A goal without a deadline will likely go unaccomplished. Employees will more than likely put the goal on their mental backburners for an undefined “later date.” Even employees with the best of intentions can forget about a goal if there’s no defined deadline to achieve it.
Reaching goals should be a challenge that helps to keep all of the employees in the organization driven. Goals that are very easily attainable will not help to drive employees to the levels of productivity that can be achieved with slightly more challenging goals. Goals that are unattainable show a lack of understanding in the abilities of the organization and may indicate a disconnect between human resources and the rest of the organization.

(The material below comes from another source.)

With r2SCAN+rVV10, we obtain for Ba2GaSbS5 (space group Pnma) an electron effective mass m* of 0.60 mₑ. Calculations on calcium lanthanum tantalum oxide (Ca2LaTaO6) (space group Pc) with DFT (r2SCAN) yield a ratio of bulk modulus to shear modulus of 2.08, a longitudinal wave velocity of 6.17 km/s, a transverse wave speed cT of 3.34 km/s, a Debye-averaged speed of sound of 3.73 km/s, a Debye temperature of 465 K and an amorphous limit of the lattice thermal conductivity of 1.3 W/mK. Calculations on lanthanum cobalt germanide (La5CoGe2) (space group Pnma) with DFT (r2SCAN) yield a formation energy per atom of -0.6 eV atom⁻¹. Calculations on RuH (space group Fm-3m) with DFT (r2SCAN) yield an electronic DOS at the Fermi energy of 0.54 per eV per atom. Calculations on intermetallic WRh2Zn (space group P4/mmm) with DFT (r2SCAN) yield a bulk elastic modulus of 241 GPa. With DFT (r2SCAN), we obtain for LiAcPuO5 (space group C2/c) an E above hull of 34 meV atom⁻¹, an energy of cohesion of 5.78 eV atom⁻¹, a density of 7.48 g/cm³ and a DFT+SOC formation energy of -3.019 eV atom⁻¹. Calculations on lithium magnesium tungsten oxide (Li3Mg2WO6) (space group C2/m) with r2SCAN+U yield an average Bader charge of Li of 0.91 e, an average Bader charge of Mg of 1.75 e, an average Bader charge of W of 2.80 e and an average Bader charge of O of -1.50 e. Calculations on tin vanadium oxide (SnV2O7) (space group Pa-3) with DFT (r2SCAN) yield an electron effective mass m* of 2.00 mₑ. Calculations on lanthanum gallium silicide (LaGaSi) (space group I41md) with DFT (r2SCAN) yield a formation energy per atom of -0.8 eV atom⁻¹. Calculations on potassium palladium rhodium oxide (K2PdRh2O6) (space group C2/m) with DFT (r2SCAN) yield an average QTAIM atomic volume of K of 17.8 Å3, an average QTAIM atomic volume of Pd of 11.8 Å3, an average QTAIM atomic volume of Rh of 12.4 Å3 and an average QTAIM atomic volume of O of 12.3 Å3. Calculations on rubidium palladium protactinium sulfide (RbPdPaS3) (space group Cmcm) with r2SCAN+rVV10 yield a Rb 4p electron count per atom (filled states) of 6.0, a Rb 4p-band center vs. VBM (occupied states) of -11.18 eV, a Pd 4d electron count per atom (filled states) of 9.1, a Pd 4d-band center vs. VBM (occupied states) of -2.49 eV, a Pa 6d electron count per atom (filled states) of 2.8 and a Pa 5f electron count per atom (filled states) of 1.7. With r2SCAN+rVV10, we obtain for C22H34MnN6O12 (space group P-1) a ratio of bulk modulus to shear modulus of 2.48, a longitudinal wave velocity of 4.62 km/s, a transverse wave speed cT of 2.37 km/s, a Debye-averaged speed of sound of 2.65 km/s, a Debye temperature of 385 K and an amorphous limit of the lattice thermal conductivity of 1.2 W/mK. With r2SCAN+U+rVV10, we obtain for C8H13BaCoNO10 (space group P-1) an average Bader charge of Ba of 1.72 e, an average Bader charge of Co of 1.41 e, an average Bader charge of C of 0.96 e, an average Bader charge of O of -1.28 e, an average Bader charge of N of -1.12 e and an average Bader charge of H of 0.24 e. With DFT (r2SCAN), we obtain for SrCaSbF2 (space group I4mm) a magnitude of CQ(Ca) of 0.531 MHz, a highest Ca NQR frequency of 0.114 MHz, an antimony electric field gradient (Vzz) of -33.8 ×10²¹ V/m², an asymmetry parameter η of the Sb EFG tensor of 0.00, a magnitude of CQ(Sb) of 444 MHz and a highest Sb NQR frequency of 133 MHz. With DFT (r2SCAN), we obtain for AcNiSbH (space group P3m1) a magnitude of CQ(H) of 0.038 MHz and a highest H NQR frequency of 0.029 MHz. Calculations on potassium thallium silver fluoride (KTl2AgF8) (space group Pmmm) with DFT (r2SCAN) yield an electron effective mass mn* (density of states) of 0.52 mₑ, an effective conduction band density of states (300 K) of 9.3e+18 cm⁻³, a ΔE to next CB of 2.09 eV, a hole effective mass mh* of 11 mₑ, a hole DOS mass mdh of 23 mₑ and an effective density of states at the valence band edge at 300 K of 2.8e+21 cm⁻³. Calculations on rubidium lead sulfide (Rb2Pb2S3) (space group C2/c) with r2SCAN+rVV10 yield an average Bader charge of Rb of 0.80 e, an average Bader charge of Pb of 0.84 e and an average Bader charge of S of -1.09 e. Calculations on strontium ruthenium silicide (SrRuSi) (space group P4/nmm) with DFT (r2SCAN) yield a L* of 63, an a* of 2, a CIE 1976 b* coordinate of -5 and a metric chroma C*ab of 5. With DFT (r2SCAN), we obtain for intermetallic CaZn2 (space group P6/mmm) a L* of 86, an a* of 3, a CIE 1976 b* coordinate of 0.00 and a metric chroma C*ab of 3. With DFT (r2SCAN), we obtain for intermetallic Y2Co3Ga (space group P63/mmc) an average QTAIM atomic volume of Y of 15.0 Å3, an average QTAIM atomic volume of Co of 16.8 Å3 and an average QTAIM atomic volume of Ga of 19.2 Å3. Calculations on bismuth indium bromide (BiInBr4) (space group C2/c) with r2SCAN+rVV10 yield a formation energy per atom of -0.8 eV atom⁻¹. Calculations on intermetallic LiRhPdIn (space group F-43m) with DFT (r2SCAN) yield an ε′(633 nm) of -6.1 and an imaginary part of the relative permittivity at 633 nm of 20. Calculations on rubidium thallium fluoride (RbTlF4) (space group Pbcm) with r2SCAN shifted to the HSE06 gap yield an index of refraction along a at a wavelength of 589 nm of 1.59, a refractive index along the b axis at 589 nm of 1.54 and a c-axis refractive index at 589 nm of 1.54. Calculations on Ca2Ni2Ge2N (space group C2/m) with DFT (r2SCAN) yield an avg. Im ε_inter for λ from 800 to 2500 nm of 26.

Human resources managers must make sure that all of the resources are in place that will be needed to achieve goals before announcing organizational goals to the organization. Telling employees that the goal is to sell 10 units when there are only 8 available shows poor organization and will make it difficult for employees to take future goals seriously.
In most organizations, employees work at different levels and perform different tasks. Setting the same goal for all employees is not fair and will affect the level of employee engagement. It’s not necessary to set goals for each individual employee, but goals should be set in such a way that all employees are challenged and engaged with efforts clearly measurable.
It may not be possible to make all goals a team effort, but at least some should be geared towards fostering collaboration if it’s possible. This will help make the goals into a welcome challenge, rather than a grueling requirement. If it fits logically, encouraging friendly competition between teams may also help to drive motivation.
Goals can help employees to feel a sense of purpose and competition. This can in turn help employees to obtain fresh motivation. If goals are reached, the organization can benefit from increased productivity and revenues.